Project Details
Sustainable Personnel Planning in Highly Customized Assembly Lines with Work Sharing
Applicants
Professor Dr. Dominik Kreß; Professorin Dr. Alena Otto
Subject Area
Accounting and Finance
Term
from 2019 to 2023
Project identifier
Deutsche Forschungsgemeinschaft (DFG) - Project number 414225725
In SuPerPlan, we study paced mixed-model assembly lines (MALs) where highly customized products are processed by human operators. We will analyze concepts of planning the work of operators at such lines, build appropriate models and develop new algorithms, which aim at enhancing both economic and social sustainability of these assembly lines. We believe that this can be achieved by performing some tasks in an alternating or collaborative manner by groups of workers according to rules specified by the planners. This form of organization is referred to as work sharing. We identify three types of work sharing that enable companies to enrich work assignment, to reduce ergonomic risks and the variance of job completion times, and thus help enterprises to customize their product range and produce available to promise.

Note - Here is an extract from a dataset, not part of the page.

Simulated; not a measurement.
{"formula": "SrPdZnSi2", "space_group": "I-4m2", "property": "orbital make-up of the electronic states", "method": {"name": "r²SCAN, with Löwdin's projections of the states", "program": "our DFT code", "known_error": "In our tests on 61 crystals, our DFT code and VASP agreed within 0.05 eV on a centre and 1 point on a share nine times in ten, but another choice of orbitals often changes a share by 10 to 60% of itself, and typically moves a centre by 0.1 eV, or by 0.3 for an early metal's d and 0.7 for a metal's p."}, "notes": ["Our DFT code projects the states on free atoms' orbitals, made orthogonal by Löwdin's method, and our own script averages over energy, so counts and shares are approximate.", "A shell's centre is the mean energy of the middle 80% of its filled states, over all its element's atoms, and its marks are the means around their 10% and 90% points. Its count includes its share of the bonds, so a formally empty shell has one too.", "In our tests against measurement (in arXiv:1505.05245 and arXiv:2007.11150), r²SCAN put the d states of Zn and Cd 1.6 to 3.2 eV too high.", "Energies are from the Fermi level, and states are counted down to −12 eV, or −17 for Zn 3d and Si 3p. A shell may have gaps between its marks, so its centre is a mean and needn't be a level. Weight in a distant band can pull a mark far out, and the centre too.", "Densities of states are of both spins, and are converged to about 5%, except beside narrow peaks and in dips. Those at the Fermi level are averaged over about 0.1 eV, so beside a steep edge they take in its tail.", "The rest of the states lies in shells that aren't named, such as most elements' outer s, or in no orbital, as between the atoms. Most metals' empty p shells aren't projected on, so their neighbours' counts and shares take in part of that weight.", "The empty d shell of Sr is projected on for the shares, and not for the counts.", "The d shell of Sr is wide enough to take in part of the neighbours' states, so its weight at the Fermi level can be too high."], "structure": {"cell": {"a": 4.242, "c": 10.266}, "sites": [["Sr", "2a", 0, 0, 0], ["Pd", "2c", 0, 0.5, 0.25], ["Zn", "2d", 0, 0.5, 0.75], ["Si", "4e", 0, 0, 0.3819]], "relaxed_in": "r²SCAN", "starting_structure": "a calculated one from the Open Quantum Materials Database"}, "values": {"filled_shells": {"Pd 4d": {"electrons_per_atom": 9.4, "centre_eV": -3.48, "lower_mark_eV": -4.9, "upper_mark_eV": -1.6}, "Zn 3d": {"electrons_per_atom": 9.9, "centre_eV": -7.6, "lower_mark_eV": -8.0, "upper_mark_eV": -7.2}, "Si 3p": {"electrons_per_atom": 3.5, "centre_eV": -2.96, "lower_mark_eV": -6.5, "upper_mark_eV": -0.6}}, "states_at_the_fermi_level_per_eV_per_atom": 0.3, "mean_states_per_eV_per_atom_in_ranges_from_the_fermi_level": {"−1.5 to 0 eV": 0.47, "−0.3 to 0 eV": 0.33, "0 to 0.3 eV": 0.28, "0 to 1.5 eV": 0.22}, "shares_at_the_fermi_level_percent": {"Si 3p": 47, "Sr 4d": 19, "Pd 4d": 16, "Zn 3d": 1, "the rest": 16}, "states_at_the_fermi_level_per_eV_per_atom_of_its_element": {"Sr 4d": 0.29, "Pd 4d": 0.24, "Zn 3d": 0.015, "Si 3p": 0.36}}, "ground_state": {"method": "r²SCAN", "program": "our DFT code", "energy_above_hull_meV_per_atom": 0, "magnetic_order": "none"}, "notes_on_the_results": {"notes": ["Within 1.5 eV of the Fermi level the density of states, per eV and atom and averaged over about 0.1 eV, is highest (0.60) at −0.95 eV. It stays above half of that from −2.28 to +0.03 eV, which reaches beyond those 1.5 eV. Within 1.5 eV of the Fermi level it is lowest (0.14) at +1.45 eV."]}, "run_times": {"this_property": ["Our DFT code, r²SCAN single point with density of states, 2 runs (5 atoms, 9×9×9 k-mesh, 17×17×17 k-mesh for the density of states): 47 to 51 s each on 4 vCPUs (AMD EPYC).", "Of these, the runs added for the analysis of the shells (methods run: r²SCAN) used 3.4 vCPU-minutes.", "Of these, the runs added for the analysis of the Fermi level (methods run: r²SCAN) used 3.1 vCPU-minutes.", "A calculation may also rest on runs that weren't added for it."]}}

However, work sharing adds additional complexity to the planning of assembly lines. Work sharing at MALs has barely been investigated in the past, resulting in a significant research gap. Moreover, an appropriate methodological support for managers is currently missing. To bridge this gap, SuPerPlan investigates the impact of work sharing on planning in a plentitude of settings in MALs, such as personnel planning, assembly line design, or assembly line balancing and scheduling. We will extract optimization problems and develop suitable solution algorithms that integrate different aspects of work sharing of different types. One of our major challenges will be coping with the increase of complexity due to taking work sharing into account, as most of the optimization problems are already computationally intractable when work sharing is not considered.Our planning procedures will take aspects of social sustainability into account, such as individual skills, equitable distribution of labor, and ergonomic risks. The attention will be centered on considering the assembly line stem personnel as opposed to temporary workers. We also intend to design participative planning approaches in the form of mechanisms that take into account preferences of workers. These planning algorithms must be transparent and have a disincentive effect to possible selfish manipulations.We believe that the results of this project will bring a positive social impact to the society by improving working conditions at assembly lines and enhancing product customization at a large number of enterprises.